How the pinch off time versus the breaking time are defined and measured should be reported.
-The authors suppose that the rim section is circular, which is far to be evident ( see for instance Sunderhauf et al Physcis of Fluids, 14, 198 (2002); Comment
-The bibliography should be reviewed, and not be limited to the articles of the Bourouiba and Villermaux groups in this field which are abundantly cited by the authors. The existence of alternative repulsive impact surfaces such as cold Leidenfrost conditions seems to be ignored.
Author Response
Please see the attachment.
Author Response File: Author Response.pdf
Round 2
Reviewer 1 Report
The manuscript has substantially improved.
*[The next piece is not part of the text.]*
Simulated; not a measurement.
{"formula": "Sc2Se", "space_group": "P-3m1", "property": "relaxed structure and formation energy", "method": {"name": "r²SCAN", "program": "dft", "known_error": "On compounds other than oxides and halides in our tests, it missed measured formation enthalpies by 0.06 eV per atom and volumes by 1.6% on average. Its competing phases and elements may have used any of our builds. Put on one zero, their energies agreed within 0.13 meV per atom in nine of ten, but about one magnetic run in fifty ended in another state."}, "notes": ["A learned potential took the relaxation's first steps, and DFT finished it. No distortion of lower symmetry was looked for, except any that an order of spins or orbitals brings, so the crystal may be unstable against one.", "The hull is built from a list of measured and predicted phases of these elements, in the same method. Most of those were relaxed by a learned potential and then loosely by DFT, which in a few left the potential's cell as it was.", "In our tests the cohesive energies of 22 transition metals missed by 0.4 eV per atom on average, and a compound carries its elements' errors in proportion.", "The states at the Fermi level are averaged over about 0.1 eV.", "The formation energy is relative to hcp Sc (ferromagnetic in r²SCAN, unlike the real metal; the moments lower that metal by about 40 meV per Sc atom) and trigonal Se.", "r²SCAN can give a metal moments that are too large, or that the real one lacks, and can choose the wrong order."], "structure": {"cell": {"a": 3.615, "c": 6.012}, "sites": [["Sc", "2d", "1/3", "2/3", 0.2882], ["Se", "1a", 0, 0, 0]], "relaxed_in": "r²SCAN", "before_relaxation": {"source": "a calculated one from the Alexandria database", "space_group": "P-3m1", "cell": {"a": 3.633, "c": 5.976}, "sites": [["Sc", "2d", "1/3", "2/3", 0.2846], ["Se", "1a", 0, 0, 0]]}}, "values": {"formation_energy_eV_per_atom": -1.164, "energy_above_hull_meV_per_atom": 60, "cohesive_energy_eV_per_atom": 4.69, "band_gap_eV": 0.0, "states_at_fermi_level_per_eV_per_atom": 0.74, "unenhanced_sommerfeld_coefficient_mJ_per_K2_per_mol_of_atoms": 1.74, "density_g_per_cm3": 4.12, "volume_Å3_per_atom": 22.68, "magnetic_order": "antiferromagnetic", "kind_of_order_is_decided_in_this_method": true, "net_moment_μB_per_formula_unit": 0.0, "dimensions_of_bonding": 3, "is_polar": false, "nearest_neighbours_Å": {"Sc–Se": 2.71}, "neighbours": {"Sc": "3 Se at 2.71 Å and 9 Sc (3 at 3.29 and 6 at 3.62 Å)", "Se": "6 Sc at 2.71 Å [SeSc₆ octahedron, angles 84 to 96°]"}, "lowest_mixture_of_other_formulas": [{"formula": "ScSe", "space_group": "P6_3/mmc", "share_of_atoms": 0.667, "formation_energy_eV_per_atom": -1.836, "structure_is_by_analogy": true}, {"formula": "Sc", "share_of_atoms": 0.333}], "energy_above_that_mixture_meV_per_atom": 60}, "notes_on_the_results": {"notes": ["Through its 3 Se, Sc shares edges with 3 Sc, and corners with 9 Sc (Sc–Se–Sc 84 to 180°).", "Another structure of this formula, one built by analogy with a form of Sc₂Te, in space group Pnma, lies 34 meV per atom below the crystal. That structure has a formation energy of −1.198 eV per atom and 20.5 Å³ per atom, and is listed with 36 atoms in its primitive cell. On its own mesh of k-points, that structure's gap is zero in r²SCAN (a full calculation may find another magnetic order, and a gap that differs by about 1 eV).", "The ScSe in the mixture lies 33 meV per atom below a measured form, which is in space group Fm-3m (COD 1537916)."]}, "run_times": {"relaxation_and_ground_state": ["The learned potential PET-MAD, first guess at the structure, which DFT may not use (3 atoms): 13 s on 4 vCPUs (AMD EPYC).", "r²SCAN single point, 9 runs: from 6 s (3 atoms, 847 k-points, light settings) to 19 s (6 atoms, 450 k-points, spin-polarised, light settings) on 4 vCPUs (AMD EPYC), summing to 1.7 min.", "r²SCAN single point, 5 runs (6 atoms, spin-polarised): from 11 s (486 k-points, light settings) to 19 s (576 k-points, light settings) on 16 vCPUs (AMD EPYC), summing to 73 s.", "r²SCAN relaxation (3 atoms, 700 k-points, spin-polarised, 5 steps): 16 s on 4 vCPUs (AMD EPYC).", "r²SCAN relaxation, 2 runs (3 atoms, spin-polarised, 5 steps): 19 s (3,564 k-points) and 20 s (3,600 k-points) on 16 vCPUs (AMD EPYC).", "r²SCAN single point with band energies (6 atoms, 1,800 k-points, bands at 182 k-points, spin-polarised): 23 s on 16 vCPUs (AMD EPYC).", "Together these used 45 vCPU-minutes."]}}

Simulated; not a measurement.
{"formula": "InAl(BO3)2", "space_group": "R-3", "property": "Seebeck coefficient against doping and temperature", "of": {"carriers": "electrons"}, "method": {"name": "Boltzmann equation at a constant relaxation time, on HSE06's bands with spin–orbit coupling, as our own script fitted them to its levels and r²SCAN's", "program": "The DFT code and BoltzTraP2 26.3.1", "known_error": "In our only tests with gaps over 1 eV in r²SCAN, on three oxides and TiCoSb, whose gaps reach 2.2 eV, it fell short of all 14 measured coefficients, typically by a third."}, "notes": ["BoltzTraP2 interpolated the bands from 295 k-points that symmetry leaves distinct, and misses further points near the edges by about 2 meV.", "Each mass is that of one parabolic band with as many electrons and the same conductivity or Seebeck coefficient.", "The values without an axis are for grains of all orientations side by side.", "While one sign of carrier conducts, the coefficient depends on how the relaxation time changes with energy, and not on its length. The second set of values has scattering in proportion to the density of states, which in doped crystals missed measurements by more, nearly always falling short, and sometimes had the wrong sign.", "The highest power factor is sought among the dopings of 10¹⁷ to 10²¹ per cm³ that give the coefficient the carriers' own sign, and leave the Fermi level within 0.5 eV of the gap.", "Doping only moves the Fermi level in the static crystal's bands, which is crude at 10²¹ per cm³. Phonon drag and polarons are left out, and whether the crystal can be so doped or so heated isn't calculated.", "The remaining notes are on the crystal's structure and ground state.", "The gap in r²SCAN is typically 20 to 30% too narrow, by our tests."], "values": {"net_doping_per_cm3": [1e+18, 1e+19, 1e+20, 1e+21], "seebeck_coefficient_microvolt_per_K": {"300 K": [-434, -241, -85, -21], "600 K": [-525, -329, -149, -41], "900 K": [-580, -382, -194, -61]}, "seebeck_coefficient_with_scattering_by_density_of_states_microvolt_per_K": {"300 K": [-383, -195, -55, -6], "600 K": [-474, -278, -106, -13], "900 K": [-526, -329, -145, -21]}, "seebeck_coefficient_by_axis_microvolt_per_K": {"a": {"300 K": [-434, -241, -85, -21], "600 K": [-525, -329, -149, -41], "900 K": [-580, -382, -194, -62]}, "c": {"300 K": [-434, -241, -85, -21], "600 K": [-525, -329, -149, -41], "900 K": [-580, -382, -194, -60]}}, "conductivity_over_relaxation_time_1e18_per_ohm_m_s": {"300 K": [0.044, 0.44, 4.2, 33], "600 K": [0.042, 0.42, 4.1, 32], "900 K": [0.041, 0.4, 3.9, 31]}, "conductivity_over_relaxation_time_by_axis_1e18_per_ohm_m_s": {"a": {"300 K": [0.05, 0.5, 4.8, 37], "600 K": [0.048, 0.48, 4.6, 36], "900 K": [0.046, 0.46, 4.5, 36]}, "c": {"300 K": [0.032, 0.32, 3.1, 24], "600 K": [0.031, 0.31, 3.0, 23], "900 K": [0.029, 0.29, 2.9, 23]}}, "fermi_level_above_the_conduction_band_bottom_eV": {"300 K": [-0.06, 0.0, 0.12, 0.49], "600 K": [-0.19, -0.06, 0.1, 0.48], "900 K": [-0.33, -0.15, 0.06, 0.47]}, "conductivity_mass_in_electron_masses": {"300 K": [0.63, 0.64, 0.67, 0.86], "600 K": [0.66, 0.67, 0.69, 0.88], "900 K": [0.7, 0.7, 0.72, 0.9]}, "seebeck_mass_in_electron_masses": {"300 K": [0.63, 0.63, 0.64, 0.69], "600 K": [0.64, 0.64, 0.65, 0.69], "900 K": [0.65, 0.65, 0.66, 0.69]}, "highest_power_factor_over_relaxation_time_1e10_W_per_m_K2_s": {"300 K": 3.3, "600 K": 9.1, "900 K": 16}, "doping_at_that_power_factor_per_cm3": {"300 K": 4e+19, "600 K": 1e+20, "900 K": 2e+20}, "seebeck_coefficient_at_that_power_factor_microvolt_per_K": {"300 K": -131, "600 K": -136, "900 K": -138}, "gap_of_these_bands_eV": 6.0}, "structure": {"cell": {"a": 4.647, "c": 14.637}, "sites": [["In", "3a", 0, 0, 0], ["Al", "3b", 0, 0, 0.5], ["B", "6c", 0, 0, 0.2421], ["O", "18f", 0.0233, 0.387, 0.9103]], "relaxed_in": "r²SCAN", "starting_structure": "a calculated one, made by putting other elements into a structure from the Materials Project or the Crystallography Open Database and relaxing it with the learned potential PET-OMat"}, "ground_state": {"method": "r²SCAN", "program": "dft", "energy_above_hull_meV_per_atom": 0, "magnetic_order": "none"}, "notes_on_the_results": {"notes": ["The bands are r²SCAN's, corrected by a fit to HSE06's own levels at 62 k-points. Near the edges the fit misses a point that is left out of it by about 2 meV, on average.", "The bands have a gap of 6.00 eV, against a gap of 4.84 eV in r²SCAN with spin–orbit coupling.", "Within 0.3 eV of their bottom, the conduction bands have minima at Γ (one valley)."]}, "run_times": {"this_property": ["r²SCAN+SOC single point with band energies, 5 runs (10 atoms, 100 k-points): from 6 s (bands at 18 k-points) to 13 s (bands at 120 k-points) on 16 vCPUs (Intel Xeon), summing to 50 s.", "r²SCAN+SOC single point with band energies (10 atoms, 100 k-points, bands at 8 k-points): 17 s on 4 vCPUs (Intel Xeon).", "Gaussian-process model of a hybrid's correction to the bands, 3 runs: 1 to 2 s each on 4 vCPUs (AMD EPYC), summing to 5 s.", "HSE06+SOC single point with band energies, 2 runs (10 atoms, 4×4×4 k-mesh, light settings): 43 s (bands at 20 k-points) and 46 s (bands at 28 k-points) on 16 vCPUs (Intel Xeon).", "BoltzTraP2, band interpolation and Boltzmann transport (10 atoms, 6 bands, 295 irreducible k-points): 10 s on 4 vCPUs (AMD EPYC).", "BoltzTraP2, band interpolation and search for valleys (10 atoms, 6 bands, 295 irreducible k-points): 6 s on 4 vCPUs (AMD EPYC).", "Together these used 40 vCPU-minutes."]}}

However, I would still strongly recommend to include a schematic drawing or sketch of (for example) the cross-section of the spreading droplet that exactly shows how R(t) and b(t) are defined. Putting this in words easily leads to confusion.
Author Response
We thank the reviewer for his/her further suggestion to include a figure illustrating R(t) and b(t). In Figure 2 of the revised manuscript, we have enlarged the image showing the circles fitted to the rim and added arrows showing the definitions of R(t) and b(t). We have accordingly added the explanation in the main text as highlighted on page 3 of the attached manuscript. Again, we thank the reviewer for all the valuable suggestions.
Author Response File: Author Response.pdf
Reviewer 2 Report
The authors have taken into account the comments and questions. The new version is really improved. I rercommand publication in the present form.
Author Response
We thank the reviewer again for all the comments that he/she kindly made to us to improve our original manuscript.